Document segment START

2023-09-23

Structure-first parsing

New plan. The Python parsing should be entirely stateless. Python parsing should create the equivalent of a docbook-esque tree, do a formatting pass which may rearrange figures and add page breaks etc, a counting pass, and then you do a renderer-specific rendering pass. The formatting pass is renderer independent and isn’t just passive “for this version of the document arrange things like this” - it may involve structure changes. e.g. With the TODO plugin, whether you create a TODO section depends on whether there are any TODOs in the document. That decision, and the addition of the TODO structure section, must happen after parsing but before counting.

Changes required

  • We need implicit structure
    • This is my opportunity to unify the whole structure system.
    • Each implicit-structure thing has an INLINE title.
      • TODO this can be converted to ASCII and whatever format certain things want thru “
    • Need to consider how e.g. appendices interact with this.
    • Need to consider how to define what the top-level is. Already have issues trying to reuse renderers/plugins with “are we using chapters or not?”, and it would be nice to be able to say “please publish this sub-section as a standalone markdown file” while rebinding sub-section -> top-level.
    • Could do something by making subfiles only able to declare sections above a certain weight? “I’m inside a thing of weight blah, so the subfile can’t break out of that”…
    • Maybe if the weights were integers - not 10 apart, but 1 apart - then you just subtract from the weight if you then want to push it up. Hell, you could even look at the min/max weight in any given document before the counting phase and use that to correct any structures.

Document segment END

§ Task description:
Using the notes on structure-first parsing, answer these:
(a) Which plugin is given as the example of a formatting pass that may change the structure?
(b) What kind of title does each implicit-structure thing have?
(c) If the weights were integers, how far apart would they be?

Source data START

-0.18, "spin–orbit": 0.0}, "dissociation_energy_of_Mo(O)H2⁻_into_these_in_ωB97M-V_eV": 3.63}, {"ion pair": "e⁻ + Mo(O)H2 → Mo(O)H⁺ + H⁻ + e⁻", "eV": {"ωB97M-V": 10.08, "PBE0-D3(BJ)": 10.22, "r²SCAN-D4": 10.24, "B2GP-PLYP-D3(BJ)": 10.19, "CCSD(T)": 10.08}, "agreement": "They agree on its sign, and span 0.16 eV (2% of ωB97M-V's).", "of_which_eV": {"zero-point": -0.16, "spin–orbit": 0.0}}]}], "notes": ["In ωB97M-V the lowest dissociative ionisation here is e⁻ + Mo(O)H2 → Mo(O)H⁺ + H + 2 e⁻, at 10.84 eV. It's the lowest in the other methods too.", "In ωB97M-V the lowest dissociative attachment here is e⁻ + Mo(O)H2 → Mo(O)H⁻ + H, at 1.79 eV. It's the lowest in the other methods too."]}, "structures": [{"species": "Mo(O)H2", "spin": "triplet", "⟨S²⟩_in_ωB97M-V": 2.02, "spins_relaxed": ["singlet", "triplet"], "electronic_energies_of_other_low_spins_over_this_one_eV": {"singlet": {"ωB97M-V": 0.33, "PBE0-D3(BJ)": 0.34, "r²SCAN-D4": 0.23, "B2GP-PLYP-D3(BJ)": 0.3, "note": "This is a mixture of spins (⟨S²⟩ is 0.97 in ωB97M-V), so the pure singlet's gap may differ much. It's probably about twice as large."}}, "starts_relaxed": {"by the learned potential": 34, "by DFT": 10}, "in_ωB97X-D3(BJ)": {"parts": [{"part": "Mo", "count": 1, "Hirshfeld_charge_e": 0.66, "Hirshfeld_spin": 2.02}, {"part": "O", "count": 1, "distances_Å": {"Mo–O": 1.642}, "Hirshfeld_charge_e": -0.32, "Hirshfeld_spin": -0.05}, {"part": "H", "count": 2, "distances_Å": {"Mo–H": 1.743}, "Hirshfeld_charge_e": -0.17, "Hirshfeld_spin": 0.01}], "angles_degrees": {"H–Mo–H": [125], "H–Mo–O": [117, 118]}, "zero_point_energy_eV": 0.39, "harmonic_wavenumbers_cm⁻¹": "208 548 755 1110 1826 1848", "atoms_Å": "Mo 0.000 0.000 0.000; O -0.297 -0.121 -1.611; H 1.235 1.121 0.509; H -0.940 -1.006 1.070"}}, {"species": "Mo(O)H2⁺", "spin": "doublet", "⟨S²⟩_in_ωB97M-V": 0.76, "spins_relaxed": ["doublet", "quartet"], "starts_relaxed": {"by the learned potential": 24, "by DFT": 9}, "in_ωB97X-D3(BJ)": {"parts": [{"part": "Mo", "count": 1, "Hirshfeld_charge_e": 1.15, "Hirshfeld_spin": 1.01}, {"part": "O", "count": 1, "distances_Å": {"Mo–O": 1.602}, "Hirshfeld_charge_e": -0.13, "Hirshfeld_spin": -0.04}, {"part": "H", "count": 2, "distances_Å": {"Mo–H": 1.653}, "Hirshfeld_charge_e": -0.01, "Hirshfeld_spin": 0.02}], "angles_degrees": {"H–Mo–H": [59], "H–Mo–O": [98]}, "zero_point_energy_eV": 0.445, "harmonic_wavenumbers_cm⁻¹": "431 618 789 1196 2073 2077", "atoms_Å": "Mo 0.000 0.000 0.000; O 0.907 -1.315 -0.112; H -0.112 0.077 1.648; H -1.294 -0.664 0.786"}}, {"species": "Mo(O)H2⁻", "spin": "doublet", "⟨S²⟩_in_ωB97M-V": 0.8, "spins_relaxed": ["doublet", "quartet"], "electronic_energies_of_other_low_spins_over_this_one_eV": {"quartet": {"ωB97M-V": 0.02, "PBE0-D3(BJ)": -0.13, "r²SCAN-D4": -0.15, "B2GP-PLYP-D3(BJ)": 0.06}}, "starts_relaxed": {"by the learned potential": 40, "by DFT": 16}, "in_ωB97X-D3(BJ)": {"parts": [{"part": "Mo", "count": 1, "Hirshfeld_charge_e": -0.02, "Hirshfeld_spin": 1.0}, {"part": "O", "count": 1, "distances_Å": {"Mo–O": 1.671}, "Hirshfeld_charge_e": -0.46, "Hirshfeld_spin": -0.03}, {"part": "H", "count": 2, "distances_Å": {"Mo–H": 1.786}, "Hirshfeld_charge_e": -0.26, "Hirshfeld_spin": 0.01}], "angles_degrees": {"H–Mo–H": [128], "H–Mo–O": [116]}, "zero_point_energy_eV": 0.36, "harmonic_wavenumbers_cm⁻¹": "362 523 668 1011 1622 1626", "atoms_Å": "Mo 0.000 0.000 0.000; O -0.293 -0.132 -1.640; H 1.292 1.137 0.477; H -0.991 -1.041 1.061"}}], "notes_on_the_results": {"doubts": ["CCSD(T) is unsure, since its triples move it by 0.89 eV for e⁻ + Mo(O)H2 → MoH2⁺ (rearranged) + O + 2 e⁻ (and over 0.6 eV for 4 more thresholds).", "The methods disagree on the spin of Mo(O)H2⁻: the quartet is lower in PBE0-D3(BJ) and r²SCAN-D4, by up to 0.15 eV. The relaxed Mo(O)H2⁻ is taken as the doublet in every method.", "In the reference determinant of CCSD(T), Mo(O)H2⁻ is a mixture of spins (⟨S²⟩ is 1.12, against 0.75 for a pure doublet), which makes CCSD(T) less sure.", "The triplet of Mo(O)H⁻ lies too close to its quintet to be sure of its spin."]}, "run_times": ["search over shapes, conformers and spins, with the learned potential OrbMol-v2, 3 runs (3 to 4 atoms): 11 to 15 s each on 4 vCPUs (AMD EPYC).", "ωB97X-D3(BJ) relaxations of a neutral species, with its vibrations, and its single points in four functionals and with spin–orbit coupling, and its ions at that structure, its Hartree–Fock orbitals and its dipole in small fields, in PySCF, 5 runs (1 to 4 atoms): 6 to 487 s each on 4 vCPUs (AMD EPYC, Intel Xeon).", "CCSD(T) in a quadruple-zeta basis, in PySCF, 6 runs (3 to 4 atoms): 57 to 202 s each on 8 vCPUs (AMD EPYC, Intel Xeon).", "search over the ions' shapes, conformers and spins, with the learned potential OrbMol-v2, 3 runs (3 to 4 atoms): 19 to 31 s each on 4 vCPUs (AMD EPYC).", "ωB97X-D3(BJ) relaxations of a cation, with its vibrations, and its single points in four functionals and with spin–orbit coupling, in PySCF, 5 runs (1 to 4 atoms): 4 to 254 s each on 4 vCPUs (AMD EPYC).", "ωB97X-D3(BJ) relaxations of an anion, with its vibrations, and its single points in four functionals and with spin–orbit coupling, in PySCF, 5 runs (1 to 4 atoms): 4 to 465 s each on 4 vCPUs (AMD EPYC).", "CCSD(T) in a quadruple-zeta basis, in PySCF, 9 runs (1 to 3 atoms): 4 to 85 s each on 4 vCPUs (AMD EPYC)."]}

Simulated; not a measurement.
{"material": "amorphous SiO₂/largely crystalline HfO₂ with an oxide layer of 50% Cs and 50% Gd", "family": "dipole layers between amorphous silica and largely crystalline hafnia", "design": {"dopant": "Gd", "codopant": "Cs", "share": 50}, "added_cations_1e14_per_cm2": {"Cs": 3.63, "Gd": 3.63}, "method": "Learned potentials made this structure. NEP89 quenched the two films, and PET-MAD relaxed them, and then, with every mass set to 25 u, melted the middle of the stack at 5000 K, held it at 3200 K for 4.5 ps, cooled it to 1400 K in 9 ps and then to 100 K, and relaxed it. r²SCAN in VASP at 420 eV (PAW, Γ point, dipole correction) then relaxed it for up to 12 steps, towards 0.12 eV/Å. Atoms tagged 0 stayed where the potentials put them, and those tagged 2 moved as one body. A threshold shift is the vacuum step of a blank, which is the same stack with a layer of HfO₂, less this stack's. The learned potential is poor for open 4f shells, so it melted Y in place of Gd, and only the DFT relaxation tells the two apart. There Gd is trivalent, with its 4f electrons held in the core, so their levels are left out of the gap. Our DFT code has no PAW file of Eu, Gd or Yb with 4f in the core, so VASP calculated these cells. The undoped ones are our DFT code's.", "check_against_measurements": "This method missed its check: for six elements, differences between mean shifts were 0.32 V off, where 0.25 was allowed and predicting no change gives 0.44. That supports a large change's direction, and not its size. The other quantities are unchecked. No measured shift was compared for Cs. Measured with Gd alone, in other stacks: about −0.35 V from a cap of unknown dose, though +0.11 V without the gate's silicon overlayer (Caraveo-Frescas et al., Applied Physics Letters, 2012).", "limits": "There is no silicon channel, gate metal or fixed charge, and the layer was put at the interface by hand. The potentials have no explicit long-range electrostatics. PET-MAD's energies favour large dipoles more than r²SCAN's do, so it probably exaggerates differences between layers. The slab's free faces can set its gap. The melt's height is fixed by an assumed volume for each oxide, which the added thickness mostly repeats.", "note": "This is one small glass. Its step scatters from glass to glass by 0.6 to 1.2 V, depending on the layer, so only the mean of many is a prediction. A state's shares are of its weight inside VASP's PAW spheres, and another division would give other shares.", "zero_of_the_shifts": "The blank only adds HfO₂ to HfO₂, which should shift nothing, yet its vacuum step lies 0.26 ± 0.05 V from that of the stack with no layer, for an unknown cause. So the zero of these shifts is unsure by about that much, and those from the blank were mostly more negative than the measured ones.", "threshold_shift_of_all_cells_V": {"mean": -1.103, "standard_error": 0.09, "cells": 126, "mean_from_the_stack_with_no_layer": -0.842}, "r2SCAN": {"vacuum_step_hafnia_less_silica_eV": -0.321, "slab_gap_eV": 4.296, "highest_filled_state_shares": {"O": 0.89, "Si": 0.0, "Hf": 0.07, "Gd": 0.04, "Cs": 0.0}, "lowest_empty_state_shares": {"O": 0.27, "Si": 0.1, "Hf": 0.02, "Gd": 0.59, "Cs": 0.03}, "threshold_shift_V": -1.585, "largest_force_left_eV_per_angstrom": 0.083, "dopants": {"Cs": {"effective_coordination_number": 6.78, "oxygen_bond_angstrom": 3.163, "share_of_its_oxygens_on_Si": 0.59, "share_of_its_oxygens_on_Hf": 0.56}, "Gd": {"effective_coordination_number": 4.99, "oxygen_bond_angstrom": 2.254, "share_of_its_oxygens_on_Si": 0.57, "share_of_its_oxygens_on_Hf": 0.57}}, "Si_O_Si_bridges": 42, "oxygens_on_one_Si": 12, "O_O_bonds": 0}, "structure_from_the_learned_potentials": {"cell_angstrom": [10.5, 10.5, 30.0], "elements": "O O O O O Si O Si O O O O Si O Si O Si O Si O O O O Si O Si Si Si O Si O O O Si O Si Si O Si Si O O Si O O Si O Si O O O O O O O Si Si O O O O Si O O O O O O Si O O Si O Hf O O O O Hf Hf O O Hf O O Hf O O Hf O Hf O O O O O Hf O Hf O O O O O O O Hf O O O Hf Hf Hf O O Hf O Hf Hf O O O Hf Hf Hf O O O O O O Hf Hf Hf O O Hf O O O O O O Hf O O O Gd O Gd Cs O O Gd Gd Cs Cs O O Cs", "tags": "0001011101010110011000000001011011100000001011011100110001011111101111011222212112112211212122221211222212212112211212122211112221121112111112121111111111111111", "positions_angstrom": [[1.98, 3.914, 7.969], [7.871, 2.614, 8.087], [5.545, 5.747, 6.591], [5.275, 8.413, 10.535], [4.013, 0.08, 6.011], [1.027, 1.974, 11.949], [5.955, 4.966, 10.826], [2.118, 4.716, 11.233], [9.98, 6.447, 5.21], [7.117, 6.611, 14.739], [4.756, 4.007, 8.359], [6.912, 0.904, 11.389], [0.583, 4.335, 8.699], [7.394, 9.542, 9.61], [4.085, 9.157, 11.374], [0.914, 9.46, 8.949], [7.845, 2.907, 6.472], [1.975, 3.304, 12.032], [2.003, 0.038, 9.563], [8.814, 4.104, 5.951], [8.344, 1.584, 5.637], [6.611, 7.559, 8.268], [1.002, 4.284, 5.556], [5.262, 9.753, 6.627], [1.362, 9.98, 6.435], [8.335, 0.04, 6.159], [10.143, 5.045, 6.05], [7.31, 6.77, 16.332], [5.351, 8.254, 6.004], [7.054, 2.13, 14.129], [10.026, 2.665, 12.105], [2.798, 0.661, 8.263], [7.652, 3.371, 13.17], [8.075, 10.478, 10.765], [1.096, 0.966, 13.175], [9.176, 7.733, 5.848], [5.084, 4.227, 6.789], [10.095, 8.07, 7.145], [2.203, 3.553, 6.381], [0.196, 9.522, 7.5], [6.27, 3.27, 6.222], [4.989, 9.603, 8.214], [5.45, 1.429, 11.815], [9.394, 0.018, 7.414], [9.024, 0.986, 9.93], [4.896, 4.054, 10.04], [2.123, 1.965, 6.076], [3.219, 6.725, 13.225], [8.933, 9.636, 11.805], [3.434, 4.676, 10.364], [6.756, 10.362, 6.498], [8.835, 9.25, 5.23], [3.696, 8.113, 12.509], [4.513, 0.109, 11.937], [10.26, 2.956, 8.872], [2.582, 0.539, 6.664], [6.294, 7.138, 6.721], [2.865, 9.469, 10.39], [7.734, 7.048, 6.04], [5.582, 1.956, 13.365], [8.227, 3.447, 10.497], [8.798, 3.723, 11.996], [8.015, 0.878, 14.132], [2.116, 5.965, 12.252], [1.389, 1.189, 10.535], [10.331, 5.324, 7.652], [4.936, 2.518, 10.719], [0.874, 4.958, 10.165], [8.818, 2.466, 9.366], [8.856, 5.29, 12.27], [3.7, 4.014, 5.973], [6.043, 8.793, 9.169], [8.778, 2.309, 21.062], [1.806, 7.319, 23.263], [5.304, 0.636, 24.79], [0.056, 0.95, 22.964], [5.303, 3.444, 24.728], [0.191, 7.886, 18.792], [8.807, 2.069, 23.258], [6.879, 8.947, 20.731], [7.635, 0.013, 20.005], [1.804, 0.637, 24.786], [3.427, 3.377, 20.54], [0.116, 5.224, 19.051], [5.308, 8.697, 24.737], [5.307, 7.32, 23.267], [2.281, 5.793, 17.305], [2.058, 9.998, 20.503], [3.557, 9.985, 24.362], [1.801, 7.458, 21.075], [0.058, 9.987, 24.36], [6.536, 4.932, 19.212], [3.556, 0.951, 22.97], [8.807, 5.884, 24.788], [5.302, 5.883, 24.79], [7.06, 8.728, 22.785], [1.571, 1.05, 19.276], [0.056, 6.203, 22.968], [8.834, 1.226, 19.098], [5.25, 7.351, 21.128], [1.805, 5.883, 24.784], [3.556, 6.204, 22.968], [1.802, 3.444, 24.723], [7.056, 6.204, 22.975], [3.572, 7.686, 18.974], [3.55, 3.473, 22.773], [0.054, 4.733, 24.353], [1.309, 0.028, 17.561], [0.056, 8.724, 22.782], [8.715, 4.857, 20.728], [0.009, 3.807, 20.576], [3.552, 4.733, 24.354], [5.305, 2.069, 23.261], [5.763, 6.924, 17.028], [6.843, 2.679, 15.621], [7.057, 9.986, 24.366], [5.315, 2.726, 21.099], [1.805, 2.068, 23.254], [5.292, 6.542, 19.171], [1.809, 8.695, 24.732], [8.805, 3.445, 24.727], [0.051, 3.474, 22.77], [6.602, 3.804, 17.267], [1.956, 6.109, 19.195], [0.222, 8.756, 20.653], [7.276, 2.546, 18.742], [7.054, 3.478, 22.775], [7.056, 0.954, 22.977], [8.808, 8.696, 24.74], [0.047, 2.452, 19.024], [3.188, 2.172, 18.96], [7.054, 4.734, 24.359], [7.156, 3.535, 20.626], [3.588, 8.78, 20.682], [6.951, 7.72, 19.201], [8.811, 0.638, 24.787], [10.215, 9.333, 17.205], [1.717, 2.218, 21.139], [1.811, 4.703, 20.762], [10.244, 10.448, 19.799], [7.882, 5.314, 16.936], [3.565, 8.727, 22.78], [8.898, 7.832, 21.041], [8.807, 7.323, 23.268], [8.455, 7.759, 16.938], [5.129, 9.899, 20.396], [8.876, 0.253, 17.365], [9.795, 10.334, 13.699], [4.496, 5.761, 13.566], [3.926, 6.022, 16.024], [9.399, 7.199, 10.142], [4.814, 4.183, 16.745], [2.563, 7.04, 14.632], [8.804, 6.418, 19.061], [6.583, 5.494, 12.886], [5.918, 10.171, 17.337], [10.434, 5.971, 15.021], [3.874, 5.122, 19.558], [10.402, 9.117, 15.301], [2.832, 2.026, 15.694]]}, "structure_after_r2SCAN": {"cell_angstrom": [10.5, 10.5, 30.0], "elements": "O O O O O Si O Si O O O O Si O Si O Si O Si O O O O Si O Si Si Si O Si O O O Si O Si Si O Si Si O O Si O O Si O Si O O O O O O O Si Si O O O O Si O O O O O O Si O O Si O Hf O O O O Hf Hf O O Hf O O Hf O O Hf O Hf O O O O O Hf O Hf O O O O O O O Hf O O O Hf Hf Hf O O Hf O Hf Hf O O O Hf Hf Hf O O O O O O Hf Hf Hf O O Hf O O O O O O Hf O O O Gd O Gd Cs O O Gd Gd Cs Cs O O Cs", "tags": "0001011101010110011000000001011011100000001011011100110001011111101111011222212112112211212122221211222212212112211212122211112221121112111112121111111111111111", "positions_angstrom": [[1.98, 3.914, 7.969], [7.871, 2.614, 8.087], [5.545, 5.747, 6.591], [5.29, 8.443, 10.544], [4.013, 0.08, 6.011], [1.014, 2.026, 11.934], [5.925, 5.003, 10.772], [2.094, 4.765, 11.209], [9.98, 6.447, 5.21], [6.983, 6.783, 14.611], [4.756, 4.007, 8.359], [6.854, 0.937, 11.287], [0.583, 4.335, 8.699], [7.402, 9.562, 9.559], [4.084, 9.189, 11.364], [0.914, 9.46, 8.949], [7.845, 2.907, 6.472], [1.977, 3.351, 12.006], [1.994, 0.053, 9.567], [8.814, 4.104, 5.951], [8.344, 1.584, 5.637], [6.611, 7.559, 8.268], [1.002, 4.284, 5.556], [5.262, 9.753, 6.627], [1.362, 9.98, 6.435], [8.335, 0.04, 6.159], [10.143, 5.045, 6.05], [7.069, 6.834, 16.215], [5.351, 8.254, 6.004], [7.02, 2.184, 14.047], [10.032, 2.756, 12.052], [2.798, 0.661, 8.263], [7.646, 3.419, 13.115], [8.042, 10.497, 10.736], [1.064, 1.028, 13.169], [9.176, 7.733, 5.848], [5.084, 4.227, 6.789], [10.095, 8.07, 7.145], [2.203, 3.553, 6.381], [0.196, 9.522, 7.5], [6.27, 3.27, 6.222], [4.989, 9.603, 8.214], [5.41, 1.469, 11.756], [9.394, 0.018, 7.414], [9.025, 1.006, 9.943], [4.855, 4.086, 10.018], [2.123, 1.965, 6.076], [3.116, 6.79, 13.184], [8.858, 9.631, 11.788], [3.41, 4.748, 10.336], [6.756, 10.362, 6.498], [8.835, 9.25, 5.23], [3.675, 8.164, 12.504], [4.488, 0.146, 11.923], [10.26, 2.956, 8.872], [2.582, 0.539, 6.664], [6.294, 7.138, 6.721], [2.869, 9.482, 10.371], [7.734, 7.048, 6.04], [5.552, 2.04, 13.28], [8.212, 3.489, 10.464], [8.785, 3.796, 11.956], [7.941, 0.908, 14.025], [2.039, 6.051, 12.173], [1.391, 1.212, 10.532], [10.331, 5.324, 7.652], [4.869, 2.548, 10.671], [0.843, 4.979, 10.15], [8.815, 2.481, 9.369], [8.82, 5.362, 12.225], [3.7, 4.014, 5.973], [6.049, 8.799, 9.166], [8.429, 2.186, 20.842], [1.458, 7.232, 23.038], [4.955, 0.549, 24.566], [-0.293, 0.863, 22.74], [4.954, 3.356, 24.504], [-0.075, 7.778, 18.636], [8.458, 1.982, 23.033], [6.523, 8.926, 20.518], [7.257, -0.09, 19.621], [1.455, 0.55, 24.561], [3.096, 3.292, 20.34], [-0.221, 5.114, 18.894], [4.959, 8.61, 24.512], [4.958, 7.233, 23.043], [1.877, 5.625, 17.15], [1.7, 9.896, 20.298], [3.208, 9.898, 24.138], [1.468, 7.369, 20.874], [-0.291, 9.9, 24.136], [6.252, 4.9, 19.059], [3.207, 0.864, 22.746], [8.458, 5.797, 24.563], [4.952, 5.796, 24.566], [6.711, 8.641, 22.561], [1.238, 0.969, 19.096], [-0.293, 6.116, 22.744], [8.513, 1.158, 18.842], [4.883, 7.27, 20.927], [1.456, 5.796, 24.559], [3.207, 6.116, 22.743], [1.454, 3.357, 24.499], [6.706, 6.117, 22.751], [3.245, 7.574, 18.746], [3.2, 3.386, 22.549], [-0.296, 4.646, 24.128], [1.045, -0.066, 17.41], [-0.293, 8.637, 22.558], [8.396, 4.734, 20.582], [-0.319, 3.696, 20.384], [3.203, 4.646, 24.13], [4.956, 1.982, 23.037], [5.511, 6.912, 16.869], [6.792, 2.758, 15.519], [6.708, 9.899, 24.142], [4.981, 2.65, 20.871], [1.456, 1.981, 23.03], [4.964, 6.472, 19.034], [1.46, 8.608, 24.507], [8.456, 3.358, 24.502], [-0.298, 3.387, 22.545], [6.371, 3.843, 17.126], [1.601, 6.001, 19.036], [-0.105, 8.688, 20.458], [7.001, 2.523, 18.531], [6.705, 3.39, 22.551], [6.707, 0.867, 22.752], [8.459, 8.609, 24.515], [-0.273, 2.358, 18.824], [2.832, 2.108, 18.762], [6.705, 4.647, 24.135], [6.833, 3.437, 20.433], [3.229, 8.682, 20.469], [6.58, 7.67, 19.043], [8.462, 0.55, 24.563], [9.927, 9.253, 17.094], [1.377, 2.126, 20.934], [1.481, 4.598, 20.568], [9.882, 10.341, 19.553], [7.627, 5.361, 16.781], [3.216, 8.64, 22.556], [8.554, 7.783, 20.84], [8.458, 7.236, 23.044], [8.17, 7.833, 16.874], [4.758, 9.825, 20.26], [8.664, 0.261, 17.092], [9.751, 10.333, 13.685], [4.348, 5.783, 13.538], [3.6, 6.034, 16.006], [9.404, 7.227, 10.146], [4.59, 4.148, 16.562], [2.385, 7.143, 14.545], [8.465, 6.343, 18.954], [6.479, 5.528, 12.863], [5.669, 10.136, 17.021], [10.239, 5.934, 14.979], [3.555, 5.032, 19.37], [10.216, 8.957, 15.222], [2.541, 2.108, 15.683]]}, "run_times": ["melt and quench of 2 cells with the learned potential PET-MAD, 64 runs (160 atoms): 2,176 to 5,678 s each on 4 vCPUs (AMD EPYC, Intel Xeon).", "r²SCAN relaxation in VASP, 126 runs (160 atoms): 1,190 to 7,216 s each on 16 vCPUs (AMD EPYC, Intel Xeon).", "HSE06 single point in VASP, 4 runs (160 atoms): 1,273 to 1,780 s each on 16 vCPUs (AMD EPYC, Intel Xeon)."]}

Source data END

§ Exercise solution:
(a) The TODO plugin
(b) An INLINE title
(c) 1 apart